## What you will do
[a] From the article on Sally Ride's Drell Lecture, list everything that is said to circle in the "very, very typical orbit".
[b] According to the article on Sally Ride's Drell Lecture, what did the later analysis show had hit the shuttle window on her first flight?

Document extract Start Marker

"Space
is a real priority for national security,"
astronaut and alumna Sally Ride told a packed
audience April 10 during the annual Drell Lecture,
sponsored by the Center for International Security
and Cooperation (CISAC). Space has been used for
military purposes for decades, she said, although so
far no weapons have been deployed in space and no
ground weapons have attacked satellites.
That may
change if the Bush administration succeeds in its
hotly debated plan to develop space-based missile
defense systems. As the Drell Lecture promotes
examination of issues in international policy, Ride
took the opportunity to explore technical issues that
might arise if weapons were put into orbit.
"The
policy questions going forward might be sort of
simplistically stated as: Does it make sense for us
to put weapons into space? Does it make sense to
develop anti-satellite weapons, or A-SATs?"
A-SATs
would be "disastrous," she said, because
the space debris they would create could damage the
many satellites traveling in low-Earth orbit  150
to 400 miles above the Earth. "It’s a very, very
typical orbit," Ride said. It is where the space
shuttle, the space station, photoreconnaissance
satellites and some navigation satellites circle.
"Anything in low-Earth orbit is traveling
really, really, really fast," she said.
"The space shuttle travels 17,500 miles per
hour, and anything in that same orbit has to, Newton
says, travel at that same speed."
Ride
asked: "What if anti-satellite testing proceeds
and we start testing rockets that clobber satellites
and explode them in space? What if enough of that
goes on that there’s the equivalent to a test range
up in low-Earth orbit?" Each explosion would
create billions of pieces of space debris orbiting at
5 miles per second just waiting to run into a
satellite.
Ride
recalled a run-in with space debris on her first
shuttle flight. "About halfway through the
flight there was a small pit in the window of the
space shuttle and we didn’t know what it was. An
awful lot of analysis was done while we were in orbit
to make sure that the strength of the window would
sustain reentry. It did. We were all fine. But the
analysis afterward showed that our window had been
hit by an orbiting fleck of paint, and the relative
velocities were enough that the paint actually made a
small but visible gouge in the window. Well, a fleck
of paint is not the same as a small piece of metal
traveling at that same speed. So, as soon as you
start increasing the amount of junk in a low-Earth
orbit, you have an unintended byproduct that starts
putting some of your own quite valuable satellites at
possible risk."

Document extract End Marker
Data Start Marker

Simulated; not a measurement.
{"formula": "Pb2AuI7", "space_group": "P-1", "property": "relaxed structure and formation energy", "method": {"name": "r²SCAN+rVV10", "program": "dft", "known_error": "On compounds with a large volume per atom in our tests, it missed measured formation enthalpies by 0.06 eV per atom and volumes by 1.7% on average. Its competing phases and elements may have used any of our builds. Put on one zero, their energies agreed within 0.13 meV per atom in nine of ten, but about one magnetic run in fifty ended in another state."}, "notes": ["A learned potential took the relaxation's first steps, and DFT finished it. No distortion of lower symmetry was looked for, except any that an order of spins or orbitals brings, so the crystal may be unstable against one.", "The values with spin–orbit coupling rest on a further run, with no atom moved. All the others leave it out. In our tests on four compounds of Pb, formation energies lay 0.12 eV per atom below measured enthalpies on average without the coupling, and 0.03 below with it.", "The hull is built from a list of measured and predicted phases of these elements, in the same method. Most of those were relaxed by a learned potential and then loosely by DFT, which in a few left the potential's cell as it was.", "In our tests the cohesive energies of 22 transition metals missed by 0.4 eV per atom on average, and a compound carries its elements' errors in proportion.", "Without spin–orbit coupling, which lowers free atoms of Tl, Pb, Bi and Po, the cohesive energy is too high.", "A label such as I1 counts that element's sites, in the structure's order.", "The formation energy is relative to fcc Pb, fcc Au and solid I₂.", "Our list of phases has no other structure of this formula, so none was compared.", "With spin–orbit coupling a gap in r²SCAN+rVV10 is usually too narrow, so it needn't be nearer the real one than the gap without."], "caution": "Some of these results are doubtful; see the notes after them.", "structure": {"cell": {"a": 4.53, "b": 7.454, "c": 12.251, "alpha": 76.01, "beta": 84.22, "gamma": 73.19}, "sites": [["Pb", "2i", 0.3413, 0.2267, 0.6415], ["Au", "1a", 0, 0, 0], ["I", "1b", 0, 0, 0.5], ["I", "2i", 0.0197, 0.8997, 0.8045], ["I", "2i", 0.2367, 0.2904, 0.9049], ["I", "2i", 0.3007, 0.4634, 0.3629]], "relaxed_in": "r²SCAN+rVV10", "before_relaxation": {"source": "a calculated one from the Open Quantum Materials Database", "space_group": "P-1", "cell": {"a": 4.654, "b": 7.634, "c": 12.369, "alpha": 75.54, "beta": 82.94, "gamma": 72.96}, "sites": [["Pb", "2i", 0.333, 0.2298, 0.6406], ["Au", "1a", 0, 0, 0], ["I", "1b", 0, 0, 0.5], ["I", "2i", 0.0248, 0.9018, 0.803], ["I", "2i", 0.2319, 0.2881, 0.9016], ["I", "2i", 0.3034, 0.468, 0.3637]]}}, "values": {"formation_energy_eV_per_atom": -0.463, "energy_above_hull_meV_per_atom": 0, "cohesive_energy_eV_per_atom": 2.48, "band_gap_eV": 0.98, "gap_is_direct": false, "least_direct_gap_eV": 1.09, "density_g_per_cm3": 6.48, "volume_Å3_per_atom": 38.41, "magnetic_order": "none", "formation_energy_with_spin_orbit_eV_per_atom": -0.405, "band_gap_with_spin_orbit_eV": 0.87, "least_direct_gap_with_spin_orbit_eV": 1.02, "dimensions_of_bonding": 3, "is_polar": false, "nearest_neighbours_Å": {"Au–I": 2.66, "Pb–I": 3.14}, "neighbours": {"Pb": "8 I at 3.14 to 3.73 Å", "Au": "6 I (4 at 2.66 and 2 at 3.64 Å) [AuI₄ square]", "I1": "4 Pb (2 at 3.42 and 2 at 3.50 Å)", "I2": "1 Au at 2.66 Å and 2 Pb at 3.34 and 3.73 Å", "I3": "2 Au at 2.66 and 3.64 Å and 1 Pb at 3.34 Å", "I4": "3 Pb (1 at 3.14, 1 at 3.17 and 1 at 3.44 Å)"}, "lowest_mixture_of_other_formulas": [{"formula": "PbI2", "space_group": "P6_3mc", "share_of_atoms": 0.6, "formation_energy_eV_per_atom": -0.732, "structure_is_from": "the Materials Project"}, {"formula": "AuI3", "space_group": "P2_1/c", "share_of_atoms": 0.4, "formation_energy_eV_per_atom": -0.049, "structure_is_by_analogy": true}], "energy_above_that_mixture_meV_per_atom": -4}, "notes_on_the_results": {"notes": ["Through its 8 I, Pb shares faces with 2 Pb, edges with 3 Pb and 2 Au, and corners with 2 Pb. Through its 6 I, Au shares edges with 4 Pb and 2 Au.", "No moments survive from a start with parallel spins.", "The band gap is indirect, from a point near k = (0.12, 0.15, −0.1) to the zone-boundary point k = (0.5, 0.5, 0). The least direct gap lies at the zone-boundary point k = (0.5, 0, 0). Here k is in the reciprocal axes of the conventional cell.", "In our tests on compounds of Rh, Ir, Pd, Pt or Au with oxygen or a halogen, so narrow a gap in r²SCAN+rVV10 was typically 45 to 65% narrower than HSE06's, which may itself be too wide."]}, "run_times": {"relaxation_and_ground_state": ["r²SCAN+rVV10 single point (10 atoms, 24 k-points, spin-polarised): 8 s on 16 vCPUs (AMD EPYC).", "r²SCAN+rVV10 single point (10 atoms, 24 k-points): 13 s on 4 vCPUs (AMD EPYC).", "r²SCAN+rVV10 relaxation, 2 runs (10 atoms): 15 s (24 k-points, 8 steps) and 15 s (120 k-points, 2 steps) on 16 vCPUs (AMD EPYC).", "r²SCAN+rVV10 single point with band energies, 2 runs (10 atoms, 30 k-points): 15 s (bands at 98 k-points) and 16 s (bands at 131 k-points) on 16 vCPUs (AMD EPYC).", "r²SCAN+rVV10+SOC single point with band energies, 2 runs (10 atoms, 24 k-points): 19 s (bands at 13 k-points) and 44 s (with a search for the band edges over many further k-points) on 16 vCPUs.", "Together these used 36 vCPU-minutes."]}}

Data End Marker

## Responses per task
[a]
- the space shuttle
- the space station
- photoreconnaissance satellites
- some navigation satellites

[b] An orbiting fleck of paint.